A Mount Vernon resident running for state representative of district 10 said education, public safety and transportation are his top priorities.
Scott McMullen, a firefighter and former Mount Vernon City Council member, is running as a Democrat against incumbent Rep. Norma Smith, R-Clinton.
“Education is huge for me,” McMullen said. “I believe that education is fundamental to the success of our communities.”
He said more investments need to be made in the quality of kindergarten through college education in the state. The Legislature recently passed an education spending bill in response to the state Supreme Court’s McCleary decision, which found the Legislature was not fulfilling its obligation to fully fund education.
Smith was a member of the McCleary task force for two years and said she was in favor of the “historic” funding it provided. She said she will continue to meet with educators in the district to take input on the legislation.
“Over half our budget is going toward education,” she said. “It’s hugely significant … perhaps he’s not aware of the bipartisan work that was undertaken and completed to then move what is without a doubt the largest investment in education made in more than three decades.”
McMullen spent 26 years in the Air Force and a particular focus of his is creating opportunities for apprenticeship programs for veterans returning to the civilian workforce. He also identified school safety and public safety in general as topics he’d want to look into if he’s elected. He said he wanted to work with “all stakeholders” involved in the issue to provide solutions.
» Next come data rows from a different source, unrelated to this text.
{"formula": "Pt4SSe7", "sg": "P3m1", "case": "neutral selenium-site vacancy (site 4 of 7), supercell size: 36 atoms", "xc": "r²SCAN+D3(BJ)", "average nearest-neighbor outward relaxation at the defect site [Å]": -0.004, "maximum host-atom displacement [Å]": 0.118}
{"formula": "In5AlP6", "sg": "Pmm2", "case": "neutral P vacancy (site 3 of 4), 24-atom cell", "xc": "r²SCAN", "average nearest-neighbor outward relaxation at the defect site [Å]": -0.241, "maximum host-atom displacement [Å]": 0.432}
{"formula": "MgScAu4Al2", "sg": "R-3m", "case": "neutral gold on the aluminum site, supercell size: 32 atoms", "xc": "r²SCAN", "average nearest-neighbor outward relaxation at the defect site [Å]": 0.038, "maximum host-atom displacement [Å]": 0.218}
{"formula": "TiMnO4", "sg": "P2/c", "case": "neutral manganese on the titanium site, supercell size: 24 atoms", "xc": "r²SCAN", "remark": "not the ground state", "average nearest-neighbor outward relaxation at the defect site [Å]": -0.037, "maximum host-atom displacement [Å]": 0.048}
{"formula": "Ag12Ga3Sn", "sg": "P4/mmm", "case": "neutral silver on the gallium site (site 1 of 2), supercell size: 32 atoms", "xc": "r²SCAN", "average nearest-neighbor outward relaxation at the defect site [Å]": 0.016, "maximum host-atom displacement [Å]": 0.035}
{"formula": "La2Ni2SbP", "sg": "P-6m2", "case": "neutral antimony on the phosphorus site, supercell size: 24 atoms", "xc": "r²SCAN", "average nearest-neighbor outward relaxation at the defect site [Å]": 0.167, "maximum host-atom displacement [Å]": 0.167}
{"formula": "Hf3Co4Si4", "sg": "Immm", "case": "neutral cobalt-site vacancy, supercell size: 33 atoms", "xc": "r²SCAN", "average nearest-neighbor outward relaxation at the defect site [Å]": -0.013, "maximum host-atom displacement [Å]": 0.088}
{"formula": "WPd6Zn", "sg": "P4/mmm", "case": "neutral Pd-on-Zn antisite, 32-atom cell", "xc": "r²SCAN", "average nearest-neighbor outward relaxation at the defect site [Å]": 0.025, "maximum host-atom displacement [Å]": 0.035}
{"formula": "La3Cu", "sg": "Imm2", "case": "neutral lanthanum on the copper site, supercell size: 36 atoms", "xc": "GGA-PBEsol", "average nearest-neighbor outward relaxation at the defect site [Å]": 0.212, "maximum host-atom displacement [Å]": 0.264}
{"formula": "YNb3Fe8", "sg": "P3m1", "case": "neutral niobium-site vacancy (next to 12 Fe, 1 Nb and 3 Y), supercell size: 36 atoms", "xc": "r²SCAN", "average nearest-neighbor outward relaxation at the defect site [Å]": 0.006, "maximum host-atom displacement [Å]": 0.462}
{"formula": "Si2GeSn", "sg": "P-3m1", "case": "neutral silicon-site vacancy (next to 1 Ge and 3 Sn), supercell size: 32 atoms", "xc": "r²SCAN", "average nearest-neighbor outward relaxation at the defect site [Å]": -0.171, "maximum host-atom displacement [Å]": 0.178}
{"formula": "AsOF", "sg": "P21", "case": "neutral arsenic-site vacancy, supercell size: 36 atoms", "xc": "rVV10", "average nearest-neighbor outward relaxation at the defect site [Å]": 0.061, "maximum host-atom displacement [Å]": 1.393}
{"formula": "HfTi3O8", "sg": "Cm", "case": "neutral titanium-site vacancy (site 1 of 3), supercell size: 36 atoms", "xc": "r²SCAN", "average nearest-neighbor outward relaxation at the defect site [Å]": 0.085, "maximum host-atom displacement [Å]": 0.458}
{"formula": "Mg6Ag2Ga", "sg": "P-3m1", "case": "neutral magnesium-site vacancy (next to 3 Ag, 1 Ga and 10 Mg), supercell size: 36 atoms", "xc": "r²SCAN", "average nearest-neighbor outward relaxation at the defect site [Å]": -0.162, "maximum host-atom displacement [Å]": 1.753}
{"formula": "SrHOI", "sg": "P63mc", "case": "neutral hydrogen-site vacancy, supercell size: 32 atoms", "xc": "HSE", "average nearest-neighbor outward relaxation at the defect site [Å]": 0.218, "maximum host-atom displacement [Å]": 0.218}
{"formula": "KNa2YI6", "sg": "R3", "case": "neutral iodine-site vacancy (site 1 of 2), supercell size: 30 atoms", "xc": "r²SCAN", "average nearest-neighbor outward relaxation at the defect site [Å]": 0.465, "maximum host-atom displacement [Å]": 2.544}
{"formula": "IrNi5", "sg": "P-62m", "case": "neutral nickel-site vacancy (next to 3 Ir and 9 Ni), supercell size: 36 atoms", "xc": "r²SCAN", "average nearest-neighbor outward relaxation at the defect site [Å]": -0.025, "maximum host-atom displacement [Å]": 0.039}
{"formula": "BaRuIrGe2", "sg": "I-4m2", "case": "neutral ruthenium-site vacancy, supercell size: 25 atoms", "xc": "r²SCAN", "average nearest-neighbor outward relaxation at the defect site [Å]": -0.167, "maximum host-atom displacement [Å]": 0.213}
{"formula": "TiRu6Al5", "sg": "I4/mmm", "case": "neutral aluminum-site vacancy (site 2 of 3), supercell size: 24 atoms", "xc": "r²SCAN", "average nearest-neighbor outward relaxation at the defect site [Å]": -0.061, "maximum host-atom displacement [Å]": 0.097}
{"formula": "ZrTiSi", "sg": "P4/nmm", "case": "neutral zirconium on the titanium site, supercell size: 24 atoms", "xc": "r²SCAN", "average nearest-neighbor outward relaxation at the defect site [Å]": 0.051, "maximum host-atom displacement [Å]": 0.053}
{"formula": "TiRu3O8", "sg": "P2/m", "case": "neutral ruthenium-site vacancy (site 1 of 2), supercell size: 48 atoms", "xc": "r²SCAN", "average nearest-neighbor outward relaxation at the defect site [Å]": 0.222, "maximum host-atom displacement [Å]": 0.281}
{"formula": "TaIrCoAl", "sg": "P4mm", "case": "neutral aluminum on the tantalum site, supercell size: 32 atoms", "xc": "r²SCAN", "average nearest-neighbor outward relaxation at the defect site [Å]": -0.022, "maximum host-atom displacement [Å]": 0.043}
{"formula": "beta-UNiO4", "case": "neutral nickel on the uranium site, supercell size: 24 atoms", "xc": "GGA-PBEsol", "average nearest-neighbor outward relaxation at the defect site [Å]": -0.038, "maximum host-atom displacement [Å]": 0.267}
{"formula": "In4NP2As", "sg": "Pmm2", "case": "neutral In vacancy (next to 2 As and 2 P), 32-atom cell", "xc": "r²SCAN", "average nearest-neighbor outward relaxation at the defect site [Å]": -0.394, "maximum host-atom displacement [Å]": 0.638}
{"formula": "SrCuF4", "sg": "I4/mcm", "case": "neutral fluorine-site vacancy, supercell size: 24 atoms", "xc": "r²SCAN", "average nearest-neighbor outward relaxation at the defect site [Å]": -0.002, "maximum host-atom displacement [Å]": 0.402}
{"formula": "Mg2La", "sg": "P63/mmc", "case": "neutral magnesium-site vacancy (site 1 of 2), supercell size: 36 atoms", "xc": "r²SCAN", "average nearest-neighbor outward relaxation at the defect site [Å]": -0.020, "maximum host-atom displacement [Å]": 0.082}
{"formula": "Pb6Se5Te", "sg": "Pmmm", "case": "neutral lead-site vacancy (site 4 of 4), supercell size: 24 atoms", "xc": "r²SCAN", "average nearest-neighbor outward relaxation at the defect site [Å]": 0.068, "maximum host-atom displacement [Å]": 0.124}
{"formula": "Hg3Zn2SeTe4", "sg": "Imm2", "case": "neutral selenium on the tellurium site (site 4 of 4), supercell size: 30 atoms", "xc": "r²SCAN", "average nearest-neighbor outward relaxation at the defect site [Å]": -0.127, "maximum host-atom displacement [Å]": 0.171}
{"formula": "Ni2AuZn", "sg": "P4/mmm", "case": "neutral gold-site vacancy, supercell size: 32 atoms", "xc": "GGA-PBEsol", "average nearest-neighbor outward relaxation at the defect site [Å]": -0.079, "maximum host-atom displacement [Å]": 0.086}
{"formula": "SnGe2SiO8", "sg": "P2/m", "case": "neutral oxygen-site vacancy (next to 2 Ge and 1 Sn), supercell size: 48 atoms", "xc": "r²SCAN", "average nearest-neighbor outward relaxation at the defect site [Å]": -0.207, "maximum host-atom displacement [Å]": 0.795}
{"formula": "Cu6SnO8", "sg": "Fm-3m", "case": "neutral oxygen-site vacancy, supercell size: 30 atoms", "xc": "r²SCAN", "average nearest-neighbor outward relaxation at the defect site [Å]": -0.145, "maximum host-atom displacement [Å]": 0.296}
{"formula": "Sr2MgPd4Si3", "sg": "P-4m2", "case": "neutral silicon on the palladium site (site 1 of 3), supercell size: 40 atoms", "xc": "r²SCAN", "average nearest-neighbor outward relaxation at the defect site [Å]": 0.002, "maximum host-atom displacement [Å]": 0.074}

He said more support for first responders, especially in regards to training for natural disasters and equipment, is needed in the state.
“I’ve seen firsthand the difference training, personnel and equipment makes,” he said.
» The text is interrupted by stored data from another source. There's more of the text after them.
{"formula": "Au2Cu2O3", "sg": "I41/amd", "xc": "r²SCAN", "spin polarization P close to the Fermi level [%]": 1.38}
{"formula": "BaGe3O4", "sg": "P-62c", "case": "+1.6% biaxial strain in the (10-10) plane", "xc": "r²SCAN", "hole conductivity effective mass (directional harmonic mean) [m0]": 0.862, "total energy per atom referenced to zero strain [meV per atom]": 2.625, "average in-plane stress (tensile positive) [GPa]": 1.626}
{"formula": "ordered Hg₀.₅Zn₀.₅S₀.₅Se₀.₅", "sg": "P6₃mc", "xc": "Stillinger-Weber (force field)", "incompressibility [GPa]": 71}
{"formula": "ScPtCu2", "sg": "P4/mmm", "xc": "HSE06", "computed energy gap [eV]": 0.0}
{"formula": "Ti₆Co₅Ir", "sg": "Immm", "case": "under uniaxial strain of +2% in the [010] direction", "xc": "PBEsol", "atomic volume [Å³ per atom]": 13}
{"formula": "HfAgF6", "sg": "P4/mmm", "case": "P4/mmm order with 33% unlike pairs", "xc": "LDA", "DOS near E_F (about ±0.4 eV) [states/eV per atom]": 0.131}
{"formula": "C₂₆H₁₈N₄Ni", "sg": "Cmc2₁", "case": "pressurized to 6 GPa", "xc": "HSE06", "electron effective mass m* [m0]": 1.51}
{"formula": "AgTaO3", "sg": "Pm-3m", "case": "on the lattice of KTaO3", "xc": "HSE06", "computed direct band gap [eV]": 3.651, "hole conductivity effective mass (directional harmonic mean) [m0]": 1.540, "arithmetic mean of the Voigt and Reuss shear moduli [GPa]": 101.4, "polycrystalline Young's modulus (Hill) [GPa]": 261.3, "single-crystal elastic constant C11 [GPa]": 423.8, "single-crystal elastic constant C12 [GPa]": 97.02}
{"formula": "Al₃Cu₇", "sg": "Cm", "xc": "BEEF-vdW", "DOS near E_F (about ±0.2 eV) [states/eV per atom]": 0.218}
{"formula": "ordered Y₂Si₀.₅Ge₀.₅S", "sg": "Cmmm", "xc": "PBEsol", "computed energy gap [eV]": 0.0}
{"formula": "cesium manganese tribromide", "sg": "P6₃/mmc", "case": "(0001) biaxial strain, ε = +1%", "xc": "PBEsol+U", "remark": "not the ground state; doubtful", "hole conductivity effective mass (directional harmonic mean) [m0]": 0.967}
{"formula": "Ba₂MnB₂O₆", "sg": "C2/m", "case": "ferromagnetic", "xc": "LDA+U", "largest atomic spin magnetic moment [Bohr magnetons]": 4.609}
{"formula": "TaReGe", "sg": "P6̄2m", "xc": "r²SCAN", "heat of formation [eV atom⁻¹]": -0.2}
{"formula": "GaAl₄BP₆", "sg": "Cm", "case": "+3% [010] uniaxial strain, lateral dimensions fixed", "xc": "r²SCAN", "hole conductivity effective mass (directional harmonic mean) [m0]": 0.403, "total energy per atom referenced to zero strain [meV per atom]": 8.593, "stress along the uniaxial loading direction (positive for tension) [GPa]": 4.760}
{"formula": "FeNiAl2", "sg": "P4/mmm", "xc": "HSE12", "DOS near E_F (about ±0.2 eV) [states/eV per atom]": 0.207, "average band velocity magnitude at E_F [10⁵ m/s]": 7.526}
{"formula": "cubic Laves phase ScNi₂", "xc": "r²SCAN", "atomic volume [Å³ per atom]": 13, "expt.": "volume = 13.72 Å³/atom (diffraction)"}
{"formula": "ScPt5Sb", "sg": "P4/mmm", "xc": "r²SCAN", "cell length a [angstrom]": 4.021, "c-axis lattice parameter [angstrom]": 7.487, "density [g cm⁻³]": 15.67, "average nearest-neighbor distance ⟨d_NN⟩ [angstrom]": 2.722, "shortest Sc nearest-neighbour distance [angstrom]": 2.808, "first-shell Sc bond distance (max.) [angstrom]": 2.843}
{"formula": "CdInAsS", "sg": "R3m", "xc": "SOGGA", "single-crystal elastic constant C44 [GPa]": 18.66, "ν_VRH": 0.335, "longitudinal sound velocity v_l (polycrystalline) [km/s]": 4.093, "shear sound speed (polycrystalline) [km/s]": 2.040, "θ_D from elastic constants [K]": 229.1}
{"formula": "Fe₅Co₂", "sg": "C2/m", "case": "under uniaxial strain of -1.5% in the [010] direction", "xc": "PBEsol", "DOS near E_F (about ±0.2 eV) [states/eV per atom]": 0.712, "spin polarization P close to the Fermi level [%]": -12.16, "largest atomic spin magnetic moment [Bohr magnetons]": 2.527, "total energy per atom referenced to zero strain [meV per atom]": 1.762, "stress along the uniaxial loading direction (positive for tension) [GPa]": -3.169}
{"formula": "YIrFeB₂", "sg": "I4̄m2", "xc": "MACE-MPA-0 (machine-learned potential)", "lowest optical phonon frequency at Γ (imaginary shown as negative) [cm⁻¹]": 116.0}
{"formula": "NbZrPt₂S₈", "sg": "C2/m", "xc": "rev-vdW-DF2", "DOS near E_F (about ±0.4 eV) [states/eV per atom]": 0.253}
{"formula": "ordered In₀.₄Ga₀.₆As₀.₂Sb₀.₈", "sg": "R3m", "xc": "PET-OMat-S (machine-learned potential)", "arithmetic mean of the Voigt and Reuss shear moduli [GPa]": 23.39, "polycrystalline Young's modulus (Hill) [GPa]": 59.10, "single-crystal elastic constant C11 [GPa]": 76.60, "single-crystal elastic constant C12 [GPa]": 26.71, "single-crystal elastic constant C13 [GPa]": 20.54, "single-crystal elastic constant C33 [GPa]": 86.05}
{"formula": "Zr₃Bi₂As", "sg": "Cmcm", "xc": "r²SCAN", "θ_D from elastic constants [K]": 307.1}
{"formula": "Co₅Al", "sg": "P6̄2m", "case": "(0001) biaxial strain, ε = +2%", "xc": "PBEsol+DMFT", "largest long-lived d-shell local moment in the paramagnetic state [Bohr magnetons]": 0.642, "largest unscreened (instantaneous) d-shell local moment [Bohr magnetons]": 1.552, "mass enhancement m*/m": 2.004}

Calculated properties

DFT-r2SCAN run on MnAg₃Se₄ (I4̄2m, tetragonal), (100) slab, 11.7 Å film finished: DOS near EF (about ±0.2 eV) = 0.465 states/eV per atom, degree of spin polarisation around EF = 44.24 %, largest atomic spin magnetic moment = 3.569 Bohr magnetons
r2SCAN+D3(BJ)-ATM run on ordered Mg₀.₅Cd₀.₅S₀.₇₅Se₀.₂₅ (Cm, monoclinic), (010) slab, 10.3 Å film finished: electron affinity = 3.57 eV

Smith said she has always been in favor of “solid public safety policy,” for first responders and increasing public awareness of the challenges and dangers they face.
McMullen stressed the importance of investing in transportation projects and ensuring they are fully funded. He emphasized the positive impact of moving of goods within the state and the projects providing living wage jobs. He did not identify specific projects he wanted to fund at the time of the interview.
Smith said her transportation focus has been, and will continue to be, the ferry system. She expressed concern over a recent workshop given by Washington State Ferries in which the projected growth in ridership for the Mukilteo-Clinton route was the lowest for all routes in the system. She said she plans to continue to work with the agency to make sure the local route’s needs are met.
“Certainly the ferries that serve Whidbey serve not only the residents here, but we serve the world,” she said. “Tourism is a critical component to the economy of the 10th district.”
Both candidates emphasized environmental stewardship as major priorities as well. McMullen specifically pointed to protecting native fisheries in the region and using the Growth Management Act to protect farmland and encourage “smart growth.” To achieve this, he said more effort should be placed in partnerships between public and private entities as well as with state and local governments.
Smith helped establish the Joint Center for Deployment and Research in Earth Abundant Materials, which aims to create sustainable manufacturing materials that are acquired in humane conditions. She said current materials often used in technology are not only rare and difficult to obtain, but in many cases are mined in other countries under poor conditions.
“It is not right, nor is it good policy,” she said.
She also introduced a bill to create a solar panel take-back program because the materials for the equipment can be difficult to recycle, she said. She said her focus revolves around “product stewardship … so that we don’t leave another generation the consequences of our consumption today.”
Smith said she’s running for reelection to continue to build on the work she’s started, particularly regarding efforts related to net neutrality and internet data protection as well as providing a safety net for mental and behavioral health care.
McMullen said he decided to run because of his passion for the issues and his belief his background has prepared him for the task.
“I think my being able to work with different governments on my time on the city council and my military time prepares me to take on the challenges that we have here in the state of Washington,” he said.